Date: Sat, 28 Aug 2004 17:22:43 +0200
User-agent: Mutt/1.5.6+20040818i

On Sat, Aug 28, 2004 at 13:46:40 +0300, Marcus Sundman wrote:
> On Saturday 28 August 2004 12:53, Jan Hudec wrote:
> > On Fri, Aug 27, 2004 at 21:38:06 +0300, Marcus Sundman wrote:
> > > On Friday 27 August 2004 21:23, Andrew Suffield wrote:
> > > > On Fri, Aug 27, 2004 at 08:20:00PM +0300, Marcus Sundman wrote:
> > > > > On Friday 27 August 2004 19:52, Andrew Suffield wrote:
> > > > > > On Fri, Aug 27, 2004 at 06:50:23PM +0200, Vaclav Haisman wrote:
> > > > > > > File's encoding is imho metadata as much as permisions are.
> > > > > >
> > > > > > It's not. Encoding is data.
> > > > >
> > > > > Oh, get a clue. And a dictionary. The encoding info is data about
> > > > > the data that is the content of the file. "Data about data" is
> > > > > called "metadata". "Encoding" is an attribute of the file, just as
> > > > > "filename" and "permissions" are.
> > > >
> > > > And I repeat: encoding is data.
> > >
> > > Yes, but it's also metadata.

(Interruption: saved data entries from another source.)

Al -8.517 2.87 5.673
Al -11.357 5.692 5.668
Al -5.69 5.709 5.676
Al -8.553 8.494 5.696
Al -0.124 5.707 5.81
Al -5.604 11.262 5.795
As -7.103 4.291 7.095
As -9.968 7.101 7.125
As -4.255 7.144 7.066
As -12.821 9.939 7.128
As -7.17 9.952 7.116
As -10.011 12.75 7.157
Al -8.512 0.022 8.505
Al -11.334 2.868 8.518
Al -5.706 2.876 8.521
Al -8.507 5.698 8.517
Al -2.842 5.737 8.5
Al -11.383 8.528 8.539
Al -5.655 8.595 8.462
Al -8.55 11.368 8.573
As -7.105 7.227 9.833
As -4.258 9.987 9.925
As -12.734 12.801 9.886
As -7.116 12.8 9.947
As -9.935 15.653 9.927
As -9.926 4.289 9.961
As -12.792 7.107 9.958
As -9.966 9.941 9.967
As -15.621 9.959 9.951
Al -5.435 5.994 11.064
Al -2.847 8.548 11.33
Al -8.5 8.546 11.358
Al -11.356 11.395 11.369
F -15.081 13.532 11.973
As -9.912 7.098 12.764
As -12.772 9.954 12.769
As -7.102 9.967 12.776
As -9.939 12.807 12.776
As -12.743 15.682 12.784
As -16.017 12.344 13.201
Al -11.325 8.539 14.181
Al -5.7 8.542 14.185
As -9.926 9.969 15.609
As -12.777 12.808 15.627
As -15.611 15.619 15.611

A periodic cell (Al64As64F, charge +1), relaxed in r2SCAN:
129
Lattice="-11.3574 0 11.3574 0 11.3574 11.3574 -11.3574 11.3574 0" pbc="T T T"
Al -2.845 5.681 2.843
Al -5.68 8.515 2.841
Al -0.068 2.814 2.861
Al -8.547 11.301 2.854
As -4.26 4.258 4.259
As -7.101 7.101 4.259
As -9.965 9.91 4.279
As -12.815 12.752 4.284
Al -2.861 2.835 5.69
Al -11.358 5.677 5.68
Al -5.674 5.686 5.668
Al -0.04 5.695 5.71
Al -8.522 8.506 5.684
Al -11.376 11.343 5.693
Al -5.669 11.349 5.686
Al -8.545 14.181 5.737
As -7.098 4.266 7.083
As -9.943 7.093 7.108

O 4.128 18.351 11.898
Sb 0.072 16.409 12.044
O 1.87 17.192 12.007
Sb 3.642 16.393 12.105
O -1.751 15.621 12.22
O 3.068 2.516 12.262
O 4.673 6.676 12.343
O 3.2 14.506 12.357
Cr 1.378 13.682 12.532
Cr 5.009 13.684 12.522
O -0.435 12.829 12.684
O 1.355 21.67 12.727
O 5.964 3.971 12.786
O 4.51 11.784 12.807
Sb -0.928 10.957 12.958
Sb 2.696 10.957 12.956
O 0.881 10.132 13.098
O -0.53 18.04 13.087
O 0.081 1.193 13.197
O 5.826 9.084 13.233
Cr 0.386 8.23 13.387
Cr 4.008 8.23 13.387
O 2.19 7.376 13.541
O 0.69 15.266 13.577
O -0.109 6.328 13.676
O -1.642 20.29 13.687
Sb 1.7 5.503 13.817
Sb 5.321 5.502 13.818
O 3.507 4.676 13.967
O 2.053 12.489 13.988
O 3.719 16.66 14.047
O 1.207 3.63 14.091
Cr 6.639 2.778 14.242
Cr 3.008 2.775 14.253
O 4.817 1.954 14.417
O 3.344 9.784 14.431
O 4.949 13.944 14.512
O 2.523 0.839 14.555
Sb 0.699 0.051 14.73
Sb 4.375 0.067 14.669
O 4.676 7.035 14.848
O 3.203 21.137 14.767
O -0.966 11.227 14.938
O 0.946 19.979 14.877
Sb -0.68 18.743 15.004
Sb 2.751 18.685 15.224
O 5.979 4.331 15.29
O 0.337 8.523 15.38
O 1.124 17.449 15.351
Sb 4.314 15.507 15.497
O -1.133 16.291 15.46
Sb 0.638 15.492 15.558
O 2.57 18.424 7.132
O 3.743 15.595 7.599
O 5.05 12.987 8.021
Sb 1.784 19.982 8.102
O 0.07 19.053 8.197
O -2.263 18.04 8.41
O -0.888 10.27 8.504
Sb 3.214 17.188 8.46
O 1.28 16.439 8.678
Sb -0.541 17.309 8.708
O -0.944 15.377 8.791
O 0.405 7.56 8.884
Cr 4.446 14.483 9.001
O 2.584 13.676 9.129
O 0.344 12.682 9.229
Cr 0.809 14.597 9.17
O 1.748 4.846 9.355
Sb -1.527 11.833 9.389
O 3.848 10.957 9.557
Sb 2.092 11.851 9.564
O 2.581 18.887 9.634
O 1.624 9.953 9.68
O 3.152 2.095 9.8
Cr -0.224 9.08 9.853
O 5.165 8.241 9.969
Cr 3.387 9.135 10.045
O 2.947 7.235 10.124
O 3.73 16.154 10.133
Sb 1.074 6.399 10.251
O 1.416 21.158 10.289
O 6.462 5.504 10.417
Sb 4.706 6.405 10.423
O 4.245 4.509 10.535
O 5.089 13.335 10.552
O -0.493 17.56 10.605
Cr 2.417 3.629 10.687
O 0.543 2.822 10.771
Cr 6.002 3.679 10.904
O 5.588 1.737 10.987
O -0.893 10.692 10.99
O 0.719 14.825 11.059
O 0.053 1.635 15.716
O 1.665 5.768 15.784
O 2.428 14.723 15.787
Cr 2.015 12.781 15.87
O 0.229 13.638 16.004
Cr -1.645 12.831 16.088
O 2.927 3.125 16.222
O 3.771 11.951 16.24
O -1.679 20.77 16.169
Sb 3.311 10.055 16.351
O 1.554 10.956 16.357
Sb -0.303 10.061 16.524
O 3.658 17.172 16.485
O 4.286 0.306 16.641
O 5.07 9.225 16.65
Cr 4.63 7.325 16.729
O 2.851 8.219 16.806
Cr 0.995 7.38 16.921
O 4.865 14.364 16.974
O -0.852 6.507 17.094
O 2.492 19.442 17.141
Sb 5.925 4.609 17.21
O 4.169 5.503 17.217
Sb 2.299 4.627 17.386
O -0.976 11.614 17.419
O 0.427 3.778 17.545
Cr -0.037 1.862 17.605
O 5.433 2.784 17.645
Cr 3.571 1.977 17.774
O 0.366 8.9 17.89
O 1.715 1.083 17.984
O 6.736 0.021 18.096
Sb -1.63 21.021 18.067
O 1.659 6.19 18.27
Sb 1.86 21.142 18.314
O 0.092 20.289 18.364
O -2.241 19.276 18.578
Sb 3.29 18.348 18.672
O 2.966 3.473 18.753
O 4.274 0.865 19.175
O 2.504 19.905 19.643

A (110) slab (18 Cr, 96 O and 30 Sb atoms, net moment 2 μB), relaxed in r2SCAN+U with the first 70 atoms held:
144
Lattice="5.5435 0 0 -0.2654 21.2886 0 0 0 29.3948" pbc="T T F"
Sb 3.694 12.904 11.399
O 0.156 19.836 11.354
O 1.682 6.045 11.528
O 2.35 0.862 11.609
Cr 1.978 15.418 11.668
O 0.66 3.419 11.777
O -0.022 8.533 11.822
Sb 0.232 17.913 11.992
O 4.454 5.983 12.095
O 3.795 11.075 12.084
Sb 3.892 20.922 12.132
O 2.75 8.475 12.351
O 2.083 13.563 12.37
O 1.024 11.012 12.648
O 0.358 16.07 12.63
Sb 2.274 2.6 12.65
Cr 0.528 5.105 12.878
O 4.855 13.503 12.912
O 4.229 18.557 12.982
Sb 4.356 7.618 13.163
O 3.13 16.007 13.204
Cr 2.639 10.133 13.439
O 1.457 18.511 13.402
O 3.821 1.756 13.476
O 2.148 4.26 13.674
Sb 0.923 12.648 13.715
O 1.049 1.709 13.897
O 0.423 6.763 13.967
Cr 4.75 15.161 14
O 4.92 4.196 14.249
O 4.254 9.254 14.23
Sb 3.004 17.667 14.228
O 3.195 6.704 14.509
O 2.528 11.791 14.528
Sb 1.12 20.633 14.746
O 1.483 9.192 14.794
O 0.824 14.284 14.783
Sb 5.046 2.353 14.887
O 5.3 11.733 15.056
O 4.618 16.848 15.102
Cr 3.3 4.848 15.21
O 3.596 14.221 15.35
O 2.928 19.405 15.269
O 5.122 0.43 15.525
Sb 1.584 7.363 15.479
O 1.846 16.793 15.597
Cr 5.411 9.878 15.757
O 3.432 2.962 15.918
Sb 3.694 12.393 16.036
O 0.156 19.325 15.99
O 2.35 0.351 16.245
O 1.682 5.534 16.165
Cr 1.978 14.907 16.305
O 0.66 2.908 16.413
O -0.022 8.022 16.459
Sb 0.232 17.402 16.628
O 4.454 5.472 16.732
O 3.795 10.563 16.721
Sb 3.892 20.41 16.769
O 2.75 7.964 16.987
O 2.083 13.052 17.006
Sb 2.274 2.089 17.287
O 1.024 10.501 17.285
O 0.358 15.559 17.266
Cr 0.528 4.594 17.515
O 4.855 12.992 17.548
O 4.229 18.046 17.618
Sb 4.356 7.107 17.8
O 3.13 15.496 17.841
O 1.457 18 18.039
O 0.535 4.728 7.087
O 4.499 6.625 7.528
O 2.829 9.159 7.683
Sb 2.295 3.268 7.977
O 1.205 11.636 7.961
O 4.972 14.131 8.222
Cr 0.334 5.627 8.415
O 3.339 16.571 8.489
Sb 4.224 8.192 8.556
O 1.567 19.063 8.724
O 3.79 2.325 8.812
Cr 2.569 10.63 8.876
O 1.004 2.345 9.12
O 2.082 4.929 9.079
Sb 0.845 13.155 9.067
O 0.513 7.394 9.244
Cr 4.721 15.604 9.411
O 4.88 4.73 9.61
O 4.332 9.861 9.584
Sb 2.926 18.085 9.575
O 2.584 12.388 9.853
O 3.23 7.263 9.959
Sb 1.241 20.933 9.988
O 0.921 14.846 10.101
Sb 5.026 2.757 10.242
O 1.513 9.743 10.212
O 4.681 17.433 10.389
O 5.327 12.257 10.453
Cr 3.268 5.369 10.611
O 3.023 19.91 10.577
O 3.639 14.76 10.747
O 5.104 0.915 10.882
Sb 1.579 7.883 10.864
O 1.862 17.272 10.985
Cr -0.122 10.407 11.152
O 3.443 3.503 11.28
O 3.811 1.24 18.13
Cr 2.644 9.627 18.068
O 2.196 3.794 18.274
Sb 0.916 12.137 18.352
O 0.447 6.266 18.576
Cr 4.751 14.655 18.618
O 1.087 1.313 18.665
O 4.298 8.788 18.821
O 4.994 3.72 18.895
Sb 2.995 17.173 18.874
O 2.551 11.29 19.132
O 3.256 6.266 19.193
O 0.867 13.807 19.381
O 1.576 8.719 19.465
Sb 4.959 1.826 19.571
O 5.362 11.277 19.739
O 4.636 16.3 19.694
Cr 3.286 4.317 19.776
Sb 1.336 20.243 19.782
O 3.695 13.737 20.021
O 3.129 18.821 19.984
Sb 1.512 6.837 20.128
Cr 5.372 9.325 20.32
O 1.9 16.326 20.304
O 5.289 0.029 20.411
O 3.624 2.648 20.681
Sb 3.626 11.859 20.678
O 0.327 18.775 20.762
O 1.893 5.124 20.882
Cr 1.955 14.341 20.87
O 0.09 7.62 21.153
Sb 0.144 16.804 21.251
O 3.992 10.133 21.42
O 2.298 20.774 21.363
O 2.211 12.64 21.711
Sb 4.007 19.654 21.652
O 0.572 15.095 21.987
O 4.29 17.532 22.306

A (40-1) slab (18 Cr, 96 O and 30 Sb atoms, net moment 1.3 μB), relaxed in r2SCAN+U with the first 74 atoms held:
144
Lattice="4.6647 0 0 2.3324 24.0133 0 0 0 30.1881" pbc="T T F"
O 1.97 13.018 11.395
O 2.582 7.514 11.474
Cr 5.831 23.8 11.574
O 2.083 16.073 11.674
O 2.695 10.568 11.753
Sb 3.5 2.828 11.89
O 4.453 14.597 12.025
O 2.047 19.177 11.995
Cr 3.492 5.867 12.207
O 4.376 17.6 12.312
O 6.731 22.19 12.312
O 4.381 1.244 12.625
Sb 3.54 8.909 12.556
O 4.392 20.636 12.64
Sb 3.35 12.448 12.795
O 4.392 4.26 12.95
Sb 3.54 15.987 13.034
O 4.381 23.653 12.965
O 2.067 2.707 13.278
O 4.376 7.297 13.278
Cr 3.492 19.03 13.383
O 2.047 5.72 13.595
O 4.453 10.3 13.565
Sb 3.5 22.069 13.7
O 2.695 14.329 13.837
O 2.083 8.824 13.916
Cr 1.166 1.097 14.016
O 2.582 17.383 14.116
O 1.97 11.878 14.195
Sb 1.165 4.138 14.333
O 2.618 20.487 14.437
O 4.876 15.907 14.467
Cr 1.173 7.178 14.649
O 4.954 18.91 14.754
O 2.598 23.501 14.754
Sb 1.125 10.22 14.999
O 0.284 2.554 15.068
O 4.937 21.947 15.083
Sb 5.979 13.759 15.237
O 2.616 0.95 15.407
O 4.937 5.571 15.392
Sb 5.79 17.298 15.476
O 2.598 4.017 15.721
O 4.954 8.608 15.721
Cr 5.838 20.34 15.826
O 2.618 7.03 16.038
O 4.876 11.61 16.008
Sb 5.83 23.379 16.142
O 1.97 15.639 16.28
O 2.582 10.134 16.359
Cr 3.499 2.407 16.459
O 2.695 13.189 16.637
O 2.083 18.694 16.559
Sb 3.5 5.448 16.775
O 4.453 17.217 16.91
O 6.712 21.798 16.879
Cr 3.492 8.488 17.092
O 4.399 0.798 17.197
O 4.376 20.22 17.197
Sb 3.54 11.53 17.441
O 4.381 3.865 17.51
O 4.392 23.257 17.525
Sb 3.35 15.069 17.68
O 2.049 2.26 17.85
O 4.392 6.881 17.835
Sb 3.54 18.608 17.919
O 2.067 5.327 18.163
O 4.376 9.918 18.163
Cr 3.492 21.65 18.268
O 2.047 8.341 18.48
O 4.453 12.921 18.45
Sb 1.167 0.676 18.585
O 2.695 16.949 18.722
O 2.083 11.445 18.801
O 4.476 11.709 7.327
O 4.151 14.883 7.36
O 4.208 17.961 7.673
Sb 3.369 9.838 7.794
O 4.165 21.048 8.018
Sb 3.665 13.233 8.214
O 1.888 0.089 8.321
O 4.641 8.48 8.484
Cr 3.555 16.362 8.536
O 1.83 3.172 8.676
Sb 3.575 19.39 8.792
O 2.553 11.7 8.878
O 1.878 6.174 8.974
O 2.497 14.707 9.171
Cr 3.563 22.501 9.17
Sb 1.232 1.51 9.435
O 2.225 9.303 9.468
O 2.521 17.857 9.501
O 4.821 13.26 9.712
Cr 1.25 4.637 9.838
O 2.514 20.865 9.812
O 4.939 16.267 9.87
Sb 1.098 7.667 9.96
O 2.505 23.979 10.13
O 4.912 19.313 10.223
O 4.83 2.973 10.446
Sb 1.302 10.999 10.351
O 4.92 22.345 10.533
Sb 5.819 14.645 10.614
O 4.838 6.023 10.744
O 2.559 1.396 10.875
Cr 5.835 17.71 10.939
O 2.565 4.413 11.176
O 4.959 8.976 11.192
Sb 5.839 20.749 11.254
Cr 1.158 3.696 18.89
O 2.539 20.054 18.913
O 1.958 14.471 19.034
Sb 1.167 6.744 19.183
O 2.571 23.117 19.307
O 4.795 18.623 19.444
Cr 1.176 9.79 19.501
O 0.221 2.112 19.599
O 4.823 21.54 19.705
O 4.913 5.163 19.928
Sb 5.842 12.906 19.855
O 2.491 0.567 20.041
O 4.894 8.167 20.195
O 2.499 3.523 20.347
Sb 5.889 19.996 20.345
Sb 6.146 16.683 20.388
O 2.493 6.603 20.649
O 5 11.196 20.63
Cr 5.884 22.952 20.669
Sb 3.566 1.987 21.042
O 2.506 9.593 21.043
O 2.711 12.625 21.092
O 1.972 18.457 21.235
Cr 3.562 4.944 21.284
O 5.09 13.991 21.287
O 2.958 15.819 21.405
O 6.541 21.377 21.507
Sb 3.592 7.969 21.632
O 4.173 0.366 21.841
Cr 3.661 10.903 21.827
O 4.226 3.407 22.156
Sb 3.39 14.153 22.275
O 4.186 6.366 22.456
O 4.397 9.379 22.626
O 3.703 11.725 23.194

A (301) slab (24 Cr, 128 O and 40 Sb atoms), relaxed in r2SCAN+U:
192
Lattice="4.6647 0 0 0 45.2797 0 0 0 24.2869" pbc="T T F"
O 0.231 20.581 6.423
O 2.099 43.221 6.422
O 2.101 18.32 7.265
O 0.231 40.961 7.265
O 2.517 15.596 7.389
O 4.48 38.237 7.389
O 2.498 10.178 7.545
O 1.869 12.858 7.492
O 4.499 32.818 7.545
O 0.463 35.499 7.492
O 1.851 7.434 7.649
O 0.481 30.075 7.649
O 1.682 2.063 7.68
O 2.493 4.734 7.725
O 0.65 24.704 7.68
O 4.505 27.375 7.724
Sb 1.056 19.785 7.827
Sb 1.276 42.426 7.827
Sb 1.227 14.478 8.238
Cr 3.262 17.133 8.163
Sb 1.106 37.118 8.238
Cr 3.734 39.773 8.163
Sb 2.997 0.719 8.258
Cr 3.217 11.723 8.322
Sb 4.001 23.359 8.258
Cr 3.78 34.364 8.322
Sb 1.206 9.055 8.395
Sb 1.127 31.695 8.395
Cr 3.2 6.312 8.492
Cr 3.797 28.952 8.492
Sb 1.154 3.687 8.584
Sb 1.179 26.328 8.584
O 0.675 21.91 8.718
O 1.659 44.549 8.718
O 4.339 18.775 8.839
O 2.658 41.416 8.839
O 4.267 13.392 8.944
O 0.182 16.042 8.874
O 2.73 36.032 8.944
O 2.15 38.682 8.874
O 0.164 10.623 9.032
O 2.168 33.264 9.032
O 4.244 7.973 9.1
O 2.753 30.613 9.1
O 0.157 5.256 9.212
O 2.176 27.896 9.212
O 4.297 2.572 9.274
O 2.699 25.212 9.274
O 2.045 20.114 9.592
O 0.287 42.754 9.592
O 2.517 17.363 9.91
O 4.48 40.003 9.91
O 2.541 11.922 10.097
O 1.938 14.621 10.067
O 4.456 34.563 10.096
O 0.394 37.262 10.067
O 1.932 9.172 10.218
O 0.4 31.812 10.217
O 2.645 0.974 10.284
O 2.535 6.483 10.266
O 4.352 23.614 10.285
O 4.462 29.123 10.266
O 1.947 3.698 10.371
O 0.386 26.338 10.371
Sb 3.401 18.997 10.585
Sb 3.596 41.637 10.585
Cr 1.041 16.277 10.694
Sb 1.148 21.814 10.66
Cr 1.292 38.917 10.694
Sb 1.185 44.455 10.66
Sb 3.456 13.549 10.752
Sb 3.541 36.189 10.752
Sb 3.455 8.105 10.924
Cr 1.047 10.815 10.854
Sb 3.543 30.745 10.924
Cr 1.286 33.455 10.853
Cr 1.049 5.36 11.043
Cr 1.284 28.001 11.043
Sb 3.481 2.606 11.093
O 4.27 20.678 11.118
Sb 3.516 25.247 11.093
O 2.727 43.319 11.119
O 0.161 17.913 11.442
O 2.171 40.554 11.442
O 4.269 15.162 11.488
O 2.728 37.803 11.488
O 0.222 12.455 11.571
O 2.11 35.095 11.571
O 0.225 7.008 11.735
O 4.267 9.717 11.655
O 2.108 29.649 11.735
O 2.73 32.358 11.655
O 4.266 4.251 11.814
O 2.731 26.891 11.814
O 0.105 1.472 12.016
O 2.228 24.112 12.016
O 2.437 19.197 12.27
O 4.56 41.837 12.271
O 1.934 16.418 12.472
O 0.398 39.058 12.472
O 1.935 10.951 12.632
O 2.557 13.66 12.552
O 0.398 33.591 12.632
O 4.44 36.301 12.552
O 2.554 8.213 12.716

You said it isn't, but it is. Don't
> > > pretend to be more stupid than you are.
> >
> > It is **NOT** metadata in the sense of filename, permissions, timestamp,
> > ie. file attributes. It is metadata in the general sense "data about
> > data".
> >
> > So while *calling* it metadata is ok, *treating* it as file attributes
> > is not. The encoding is needed to understand the file, so it better be
> > deduced from it's contents. The attributes do not bind that tighlty and
> > they can be lost at any moment. Especially since applications don't know
> > how to handle them.
> Are you seriously suggesting that metadata is not actually metadata if it is 

No. I am actualy suggesting, that it *DIFFERENT KIND* of metadata than
file name, permissions and timestamp. And thus should be handled
differently, if at all possible by the file format itself.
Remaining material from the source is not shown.